In her seventh novel, Mimi (one of three interlinked and interchangeable characters whose names play on "me'', Mimi, Miriam and Mel) is a middle- aged woman who habitually avoids intimacy by falling asleep. When she decides on impulse to fetch help for a comatose female tramp in a car park, the derelict stranger turns out to be, or echo, Mimi's appalling mother, Leah. So far it might be a parable of the neglected child forced to mother the neglecting parent, forced to give what she has never received. But nothing is simple in this book. While unconscious, Leah is re-named 'Bella' by paramedics, and when Bella next appears, she is a much younger victim of a terrorist bomb, left faceless by the explosion, involved in a strange relationship with a man who only loves her when she is completely vulnerable. Yet another version of Bella/Leah is an ex-nun with a passion for solitude, like Mimi's. Sex, described with a lingering precision and intensity that Diski awards almost nothing else, periodically galvanises both Mimi's and Bella's lives, and they are linked too by a recurrent theme of leaving and being left.

The narrative is startlingly discontinuous; once you have accepted that, the novel becomes easier to navigate. In the end a mirrored structure emerges, hinted at by a passage where Mimi lies in bed (characteristically) trying to form figures with her legs; "Later, she thought, she would reverse the position of her legs, just for symmetry's sake, even if the 4 it made would be no more than a mirror image of the written sign...'' It's a novel that is very aware of its own structure, never swept from its moorings by the story.

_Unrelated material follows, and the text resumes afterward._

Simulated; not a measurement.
{"material": "amorphous Hf₀.₈Ta₀.₂O₁.₂₈N₀.₅₅ on 4H-SiC", "family": "amorphous insulators on GaN and silicon carbide", "design": {"channel": "4H-SiC", "host": "Hf", "guest": "Ta", "share": 0.2, "nitrogen": 0.3}, "what": "one cell of amorphous Hf₀.₈Ta₀.₂O₁.₂₈N₀.₅₅", "formula": "Hf28Ta7N19O45", "method": "Quenched from the melt with the learned potential PET-MAD, which also gave the vibrations, and relaxed with its cell in r²SCAN (our DFT code). The gap with vibrations is from one snapshot, so its difference from the gap at rest is noisy. A gap is at Γ. It passes over one filled level for every 20 anions, and up to as many empty ones that are spread over fewer than ten atoms. The optical permittivity is from r²SCAN in VASP.", "check_against_measurements": {"summary": "Barriers for holes were compared with 18 photoemission values from three groups, mostly of simple oxides on GaN. A change of insulator within one group's values was 0.63 eV off, against 1.03 eV for predicting no change, but among the metal oxides alone it was hardly better than predicting no change. Barriers for electrons failed the same check (1.6 eV off, no better than no change), and oxynitrides, the interface's own dipole and the other properties are unchecked.", "properties": {"barrier for holes": {"bar": "missed, with an error in a change of 0.63 eV, where 0.5 was allowed and predicting no change gives 1.03", "least_change_taken_as_resolved": "0.65 eV"}}, "failed": {"barrier for electrons": "an error in a change of 1.63 eV, against a bar of 0.50 and 1.60 for predicting no change"}}, "known_limit": "Against 12 measured cases on GaN and SiC, ten of this method's conduction edges were within about 0.8 eV, as often high as low. MgO's was about 3 eV too low, and that of an oxide of Al and Ti 1.5 eV too high. So a change in the barrier for electrons between insulators was no better than predicting none.", "caveats": ["By our own rule, a cell is partly crystallised if its cations' strongest Bragg peak is over half a perfect crystal's. Glassy ones have 0.15 to 0.4 of it, and some lie between.", "The hybrid's gaps of these glasses can miss those of real films by about 2 eV either way. Silica's is 9.9 eV against a measured 8.9 (Afanas'ev and Stesmans, 2000), and MgO's barriers on GaN are 2.3 eV for holes and 0.1 for electrons, against a measured 1.2 and 2.8 (Supardan and colleagues, 2019)."], "quench_ps": 13.8, "partly_crystallised": false, "density_g_cm3": 8.886, "optical_permittivity_zz": 4.931, "gap_ev": {"r2scan": 3.317, "hse06": 4.158, "dielectric_dependent_pbe0": 4.528, "dielectric_dependent_pbe0_with_vibrations": 4.317}, "cations": {"Hf": {"anions_around": 6.179, "median_bond_angstrom": 2.116}, "Ta": {"anions_around": 5.571, "median_bond_angstrom": 2.004}}, "largest_force_left_ev_angstrom": 0.027, "structure_from_learned_potential": {"lattice_angstrom": [[11.056, 0.0, 0.0], [0.0, 11.056, 0.0], [0.0, 0.0, 11.056]], "sites_fractional": [["Hf", 0.5152, 0.0089, 0.7227], ["O", 0.4041, 0.33, 0.955], ["N", 0.017, 0.8249, 0.0619], ["O", 0.1813, 0.1731, 0.714], ["Hf", 0.0498, 0.6235, 0.3534], ["Hf", 0.5639, 0.2362, 0.9213], ["Ta", 0.447, 0.317, 0.4052], ["Hf", 0.2775, 0.4738, 0.9315], ["O", 0.2712, 0.0483, 0.359], ["N", 0.8713, 0.405, 0.1071], ["N", 0.8919, 0.6382, 0.9439], ["Hf", 0.7145, 0.1895, 0.4219], ["N", 0.7434, 0.3637, 0.8291], ["O", 0.5912, 0.0099, 0.553], ["N", 0.6444, 0.5492, 0.3204], ["Hf", 0.9549, 0.1189, 0.6037], ["Hf", 0.5702, 0.5461, 0.4987], ["N", 0.274, 0.4436, 0.7383], ["Hf", 0.7803, 0.4862, 0.9685], ["Ta", 0.8048, 0.4983, 0.2715], ["O", 0.7097, 0.1705, 0.037], ["O", 0.1121, 0.4786, 0.2733], ["O", 0.9184, 0.0916, 0.7749], ["O", 0.8967, 0.5245, 0.4078], ["Ta", 0.1424, 0.1628, 0.3177], ["Hf", 0.0299, 0.7773, 0.5964], ["O", 0.475, 0.6817, 0.2107], ["O", 0.0232, 0.7403, 0.7832], ["Hf", 0.7087, 0.8577, 0.5474], ["Hf", 0.3519, 0.981, 0.0092], ["Hf", 0.3346, 0.2711, 0.7029], ["O", 0.7073, 0.6061, 0.1104], ["O", 0.6907, 0.5085, 0.6362], ["O", 0.5684, 0.8361, 0.7269], ["Hf", 0.8359, 0.7573, 0.0823], ["Hf", 0.2914, 0.5702, 0.6045], ["O", 0.685, 0.6296, 0.8438], ["Hf", 0.3244, 0.7152, 0.1153], ["O", 0.2483, 0.7221, 0.9387], ["N", 0.844, 0.7683, 0.6341], ["Hf", 0.218, 0.0036, 0.7372], ["N", 0.8409, 0.0106, 0.5106], ["O", 0.35, 0.5301, 0.0994], ["N", 0.7963, 0.8689, 0.9082], ["O", 0.0702, 0.1747, 0.4663], ["Ta", 0.7061, 0.3383, 0.659], ["Hf", 0.3465, 0.2514, 0.1191], ["O", 0.5281, 0.914, 0.3014], ["O", 0.3607, 0.0084, 0.6161], ["N", 0.5368, 0.1482, 0.3432], ["O", 0.3345, 0.8427, 0.4311], ["O", 0.0827, 0.9478, 0.6349], ["Hf", 0.8102, 0.0547, 0.9038], ["O", 0.779, 0.3214, 0.3062], ["O", 0.9098, 0.6476, 0.2192], ["Hf", 0.5626, 0.5055, 0.7997], ["Hf", 0.5297, 0.5132, 0.151], ["N", 0.7788, 0.083, 0.2716], ["O", 0.5298, 0.3302, 0.737], ["O", 0.2016, 0.3332, 0.0374], ["O", 0.1965, 0.7014, 0.2549], ["N", 0.8257, 0.2495, 0.5753], ["O", 0.3733, 0.9293, 0.8267], ["O", 0.7036, 0.8625, 0.1548], ["O", 0.3658, 0.2314, 0.5304], ["O", 0.4799, 0.3566, 0.2225], ["Hf", 0.1934, 0.872, 0.327], ["O", 0.5886, 0.7337, 0.4752], ["Hf", 0.8528, 0.2134, 0.1568], ["Hf", 0.4159, 0.7496, 0.8086], ["O", 0.1764, 0.9875, 0.9205], ["Hf", 0.8987, 0.9484, 0.3518], ["N", 0.1072, 0.5387, 0.9863], ["Hf", 0.604, 0.0474, 0.1992], ["O", 0.1215, 0.6192, 0.5333], ["N", 0.4763, 0.113, 0.0651], ["O", 0.5995, 0.4314, 0.9953], ["Hf", 0.4264, 0.9988, 0.4403], ["O", 0.4184, 0.1472, 0.8143], ["O", 0.7733, 0.8197, 0.3786], ["Ta", 0.0728, 0.7019, 0.9433], ["O", 0.227, 0.1106, 0.1099], ["N", 0.0314, 0.8134, 0.4118], ["O", 0.2796, 0.2731, 0.295], ["N", 0.3975, 0.4825, 0.4645], ["O", 0.4345, 0.587, 0.8951], ["N", 0.0588, 0.0097, 0.2574], ["N", 0.6009, 0.3377, 0.4924], ["Hf", 0.0642, 0.4161, 0.1209], ["O", 0.4764, 0.6048, 0.6668], ["N", 0.9418, 0.0906, 0.0353], ["Hf", 0.6221, 0.755, 0.2873], ["O", 0.6492, 0.1027, 0.8127], ["O", 0.4426, 0.8221, 0.0111], ["Ta", 0.077, 0.9962, 0.0751], ["O", 0.2799, 0.7331, 0.6929], ["O", 0.0283, 0.2503, 0.2147], ["Ta", 0.8214, 0.7352, 0.8086], ["O", 0.2622, 0.8908, 0.1458]]}, "structure_after_r2scan": {"lattice_angstrom": [[10.948, -0.018, 0.073], [-0.018, 11.134, -0.013], [0.073, -0.013, 11.114]], "sites_fractional": [["Hf", 0.5159, 0.011, 0.7208], ["O", 0.4033, 0.3288, 0.9547], ["N", 0.0196, 0.8221, 0.0597], ["O", 0.1795, 0.1752, 0.7166], ["Hf", 0.0501, 0.6239, 0.3545], ["Hf", 0.563, 0.2332, 0.9232], ["Ta", 0.4439, 0.3221, 0.4056], ["Hf", 0.2788, 0.4736, 0.9337], ["O", 0.2704, 0.0493, 0.3563], ["N", 0.871, 0.4037, 0.1084], ["N", 0.8944, 0.6369, 0.9411], ["Hf", 0.7098, 0.1882, 0.4227], ["N", 0.7467, 0.368, 0.8241], ["O", 0.5933, 0.017, 0.5517], ["N", 0.6415, 0.5517, 0.3195], ["Hf", 0.9528, 0.1157, 0.6031], ["Hf", 0.5708, 0.5471, 0.5008], ["N", 0.2763, 0.444, 0.7408], ["Hf", 0.7847, 0.4833, 0.9675], ["Ta", 0.8039, 0.4962, 0.2723], ["O", 0.7109, 0.1724, 0.0362], ["O", 0.1158, 0.4809, 0.2752], ["O", 0.916, 0.085, 0.7743], ["O", 0.8944, 0.5239, 0.4079], ["Ta", 0.1394, 0.1606, 0.3159], ["Hf", 0.0321, 0.7799, 0.5955], ["O", 0.4803, 0.6866, 0.201], ["O", 0.0244, 0.7424, 0.7819], ["Hf", 0.7066, 0.8575, 0.5531], ["Hf", 0.3535, 0.9824, 0.0048], ["Hf", 0.3344, 0.2724, 0.7037], ["O", 0.7104, 0.6004, 0.1071], ["O", 0.6942, 0.5101, 0.6334], ["O", 0.5752, 0.8394, 0.7197], ["Hf", 0.8364, 0.7523, 0.0833], ["Hf", 0.2899, 0.5697, 0.6068], ["O", 0.6852, 0.6283, 0.8434], ["Hf", 0.3262, 0.7164, 0.1122], ["O", 0.2512, 0.7198, 0.9354], ["N", 0.8451, 0.7712, 0.6363], ["Hf", 0.2177, 0.0072, 0.7385], ["N", 0.8424, 0.0058, 0.5101], ["O", 0.3522, 0.5324, 0.0981], ["N", 0.7944, 0.8656, 0.912], ["O", 0.0673, 0.1738, 0.4649], ["Ta", 0.7067, 0.3408, 0.6571], ["Hf", 0.3452, 0.2514, 0.1206], ["O", 0.528, 0.9166, 0.3045], ["O", 0.3601, 0.0135, 0.6162], ["N", 0.5318, 0.1501, 0.3411], ["O", 0.3327, 0.847, 0.4318], ["O", 0.0855, 0.949, 0.6347], ["Hf", 0.8098, 0.05, 0.9064], ["O", 0.7764, 0.3211, 0.306], ["O", 0.9128, 0.6428, 0.2178], ["Hf", 0.5643, 0.5035, 0.8015], ["Hf", 0.5313, 0.5149, 0.1493], ["N", 0.7752, 0.0847, 0.2729], ["O", 0.5311, 0.3266, 0.7375], ["O", 0.2014, 0.3351, 0.0409], ["O", 0.1999, 0.7029, 0.2544], ["N", 0.8207, 0.2428, 0.5749], ["O", 0.3748, 0.9266, 0.822], ["O", 0.7129, 0.8593, 0.165], ["O", 0.3626, 0.2342, 0.5305], ["O", 0.4781, 0.3606, 0.2234], ["Hf", 0.1944, 0.8725, 0.3246], ["O", 0.5848, 0.7333, 0.4783], ["Hf", 0.851, 0.2135, 0.156], ["Hf", 0.4185, 0.748, 0.8055], ["O", 0.1773, 0.9883, 0.9209], ["Hf", 0.8935, 0.9453, 0.3498], ["N", 0.1082, 0.5383, 0.9888], ["Hf", 0.6019, 0.0492, 0.2012], ["O", 0.1199, 0.6199, 0.534], ["N", 0.4765, 0.1155, 0.0637], ["O", 0.6004, 0.4292, 0.9936], ["Hf", 0.4232, 0.0042, 0.4411], ["O", 0.4142, 0.145, 0.8149], ["O", 0.7727, 0.8147, 0.3853], ["Ta", 0.0738, 0.7001, 0.9411], ["O", 0.2254, 0.1112, 0.1088], ["N", 0.0317, 0.8126, 0.4104], ["O", 0.276, 0.2728, 0.2945], ["N", 0.3958, 0.4854, 0.4653], ["O", 0.4367, 0.5884, 0.896], ["N", 0.058, 0.0069, 0.2565], ["N", 0.5982, 0.3397, 0.4917], ["Hf", 0.0649, 0.4182, 0.125], ["O", 0.4776, 0.6034, 0.6692], ["N", 0.9393, 0.0855, 0.0382], ["Hf", 0.6188, 0.7571, 0.2949], ["O", 0.6475, 0.0983, 0.8179], ["O", 0.445, 0.8255, 0.0057], ["Ta", 0.0763, 0.9936, 0.0756], ["O", 0.2812, 0.7314, 0.6923], ["O", 0.0275, 0.25, 0.2135], ["Ta", 0.8224, 0.7354, 0.809], ["O", 0.2646, 0.8922, 0.1427]]}, "run_times": ["r²SCAN and HSE06 on the channel's crystal in our DFT code (8 atoms): 8 s on 16 vCPUs (Intel Xeon).", "melt, quench and vibrations of the glass with PET-MAD, 6 runs (99 atoms): 2,297 to 2,352 s each on 4 vCPUs (AMD EPYC).", "r²SCAN relaxation of the glass in our DFT code, 6 runs (99 atoms): 277 to 513 s each on 16 vCPUs (Intel Xeon).", "levels of the glass in our DFT code, once with HSE06 and twice with dielectric-dependent PBE0, 6 runs (99 atoms): 551 to 1,464 s each on 16 vCPUs (Intel Xeon).", "melt and quench of the insulator on the channel with PET-MAD, 10 runs (277 atoms): 806 to 3,951 s each on 16 vCPUs (AMD EPYC, Intel Xeon).", "r²SCAN relaxation of the stack in our DFT code, 10 runs (373 atoms): 247 to 814 s each on 16 vCPUs (Intel Xeon)."]}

She's not really interested in individual characters either. The underwater world of the psyche is what she dives for, the deep, oblique structures that make us what we are rather than what we seem to be, the repetitive patterns we cannot escape. The result for the reader is a mixture of excitement and frustration as one character fragments into another and the floor of the narrative world suddenly drops away beneath our feet.

The Dream Mistress is energised by erotic obsession but rarely warmed by love. In some passages I suspect Diski was bored, and the language becomes ponderous and strained. An editor should have cut by half sentences like "The unknown distances trod between the tramp's conclusion and her absent story gave Mimi a vertiginous sense that she might, for all Mimi could fathom, have been someone she had known.'' But Diski's dry, cool wit holds chaos at bay, and an unexpected unfolding into profound and magical lyricism in the last pages - Mimi's dream of a long sea-voyage - made me long for more.